=== Your instructions ===
Please indicate the number of lines in the listing below that include the string "lattice"; add nothing else.

^^^^

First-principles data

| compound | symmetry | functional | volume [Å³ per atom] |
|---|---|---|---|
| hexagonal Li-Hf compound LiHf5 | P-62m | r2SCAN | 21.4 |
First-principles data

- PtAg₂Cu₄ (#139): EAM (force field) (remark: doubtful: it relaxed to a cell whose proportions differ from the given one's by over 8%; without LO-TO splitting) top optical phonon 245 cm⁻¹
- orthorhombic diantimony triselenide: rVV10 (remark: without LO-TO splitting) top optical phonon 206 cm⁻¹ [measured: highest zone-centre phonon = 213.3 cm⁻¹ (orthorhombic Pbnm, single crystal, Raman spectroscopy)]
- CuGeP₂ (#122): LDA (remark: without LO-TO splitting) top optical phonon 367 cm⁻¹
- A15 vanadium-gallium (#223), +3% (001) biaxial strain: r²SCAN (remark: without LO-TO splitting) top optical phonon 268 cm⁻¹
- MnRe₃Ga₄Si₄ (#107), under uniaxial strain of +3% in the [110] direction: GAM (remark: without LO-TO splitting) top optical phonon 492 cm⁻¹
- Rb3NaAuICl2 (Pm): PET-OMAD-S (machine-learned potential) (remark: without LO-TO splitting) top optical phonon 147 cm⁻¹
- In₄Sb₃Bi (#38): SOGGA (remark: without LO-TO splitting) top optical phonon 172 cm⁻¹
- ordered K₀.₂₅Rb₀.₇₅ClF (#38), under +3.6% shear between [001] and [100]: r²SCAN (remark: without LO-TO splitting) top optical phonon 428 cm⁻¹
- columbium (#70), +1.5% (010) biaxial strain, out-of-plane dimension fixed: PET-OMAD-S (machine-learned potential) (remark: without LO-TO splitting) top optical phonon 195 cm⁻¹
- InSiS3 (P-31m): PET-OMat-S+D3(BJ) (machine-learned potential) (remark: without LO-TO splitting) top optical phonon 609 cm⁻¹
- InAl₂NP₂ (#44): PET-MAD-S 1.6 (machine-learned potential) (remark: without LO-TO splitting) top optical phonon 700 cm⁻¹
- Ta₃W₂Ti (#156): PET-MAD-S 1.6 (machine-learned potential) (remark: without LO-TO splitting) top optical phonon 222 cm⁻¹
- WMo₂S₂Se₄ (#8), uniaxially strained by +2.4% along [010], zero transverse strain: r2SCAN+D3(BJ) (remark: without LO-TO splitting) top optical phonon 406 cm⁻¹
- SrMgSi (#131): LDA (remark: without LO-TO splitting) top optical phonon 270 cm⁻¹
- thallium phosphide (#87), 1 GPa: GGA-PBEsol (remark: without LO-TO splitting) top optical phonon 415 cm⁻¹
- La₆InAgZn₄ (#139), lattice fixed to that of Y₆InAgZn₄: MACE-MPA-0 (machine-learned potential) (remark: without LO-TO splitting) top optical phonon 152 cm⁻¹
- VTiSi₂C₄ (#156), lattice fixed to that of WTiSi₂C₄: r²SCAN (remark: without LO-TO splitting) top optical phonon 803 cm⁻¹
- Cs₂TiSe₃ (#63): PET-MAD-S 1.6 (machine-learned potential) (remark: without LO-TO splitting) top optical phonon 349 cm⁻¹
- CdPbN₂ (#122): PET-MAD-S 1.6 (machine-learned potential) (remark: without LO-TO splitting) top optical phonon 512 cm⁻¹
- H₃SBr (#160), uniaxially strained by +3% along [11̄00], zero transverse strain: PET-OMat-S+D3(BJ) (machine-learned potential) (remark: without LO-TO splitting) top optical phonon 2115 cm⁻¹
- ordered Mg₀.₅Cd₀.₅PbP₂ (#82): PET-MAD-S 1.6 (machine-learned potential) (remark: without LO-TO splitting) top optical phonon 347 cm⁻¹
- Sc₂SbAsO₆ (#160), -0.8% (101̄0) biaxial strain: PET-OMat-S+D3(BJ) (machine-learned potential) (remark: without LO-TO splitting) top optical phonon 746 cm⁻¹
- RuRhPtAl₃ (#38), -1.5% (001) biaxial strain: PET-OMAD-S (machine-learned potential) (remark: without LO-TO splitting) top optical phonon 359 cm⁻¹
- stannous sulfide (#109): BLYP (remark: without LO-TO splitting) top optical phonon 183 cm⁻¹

^^^^

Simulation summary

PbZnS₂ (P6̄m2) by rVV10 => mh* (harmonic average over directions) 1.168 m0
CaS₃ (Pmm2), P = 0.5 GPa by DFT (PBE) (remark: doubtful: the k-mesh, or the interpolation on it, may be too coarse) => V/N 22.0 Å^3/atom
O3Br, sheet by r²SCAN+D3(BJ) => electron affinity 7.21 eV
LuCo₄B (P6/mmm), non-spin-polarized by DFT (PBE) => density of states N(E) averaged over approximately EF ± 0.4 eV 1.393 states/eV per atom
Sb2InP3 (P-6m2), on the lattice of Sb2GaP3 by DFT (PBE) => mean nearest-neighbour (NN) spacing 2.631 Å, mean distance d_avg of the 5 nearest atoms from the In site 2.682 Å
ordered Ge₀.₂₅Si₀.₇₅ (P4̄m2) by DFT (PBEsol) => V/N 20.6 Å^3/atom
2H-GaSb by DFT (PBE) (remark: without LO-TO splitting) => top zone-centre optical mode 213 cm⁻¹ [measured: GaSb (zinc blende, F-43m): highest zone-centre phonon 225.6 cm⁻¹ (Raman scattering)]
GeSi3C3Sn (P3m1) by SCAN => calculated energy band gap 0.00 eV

^^^^

=== Solution to this exercise ===
3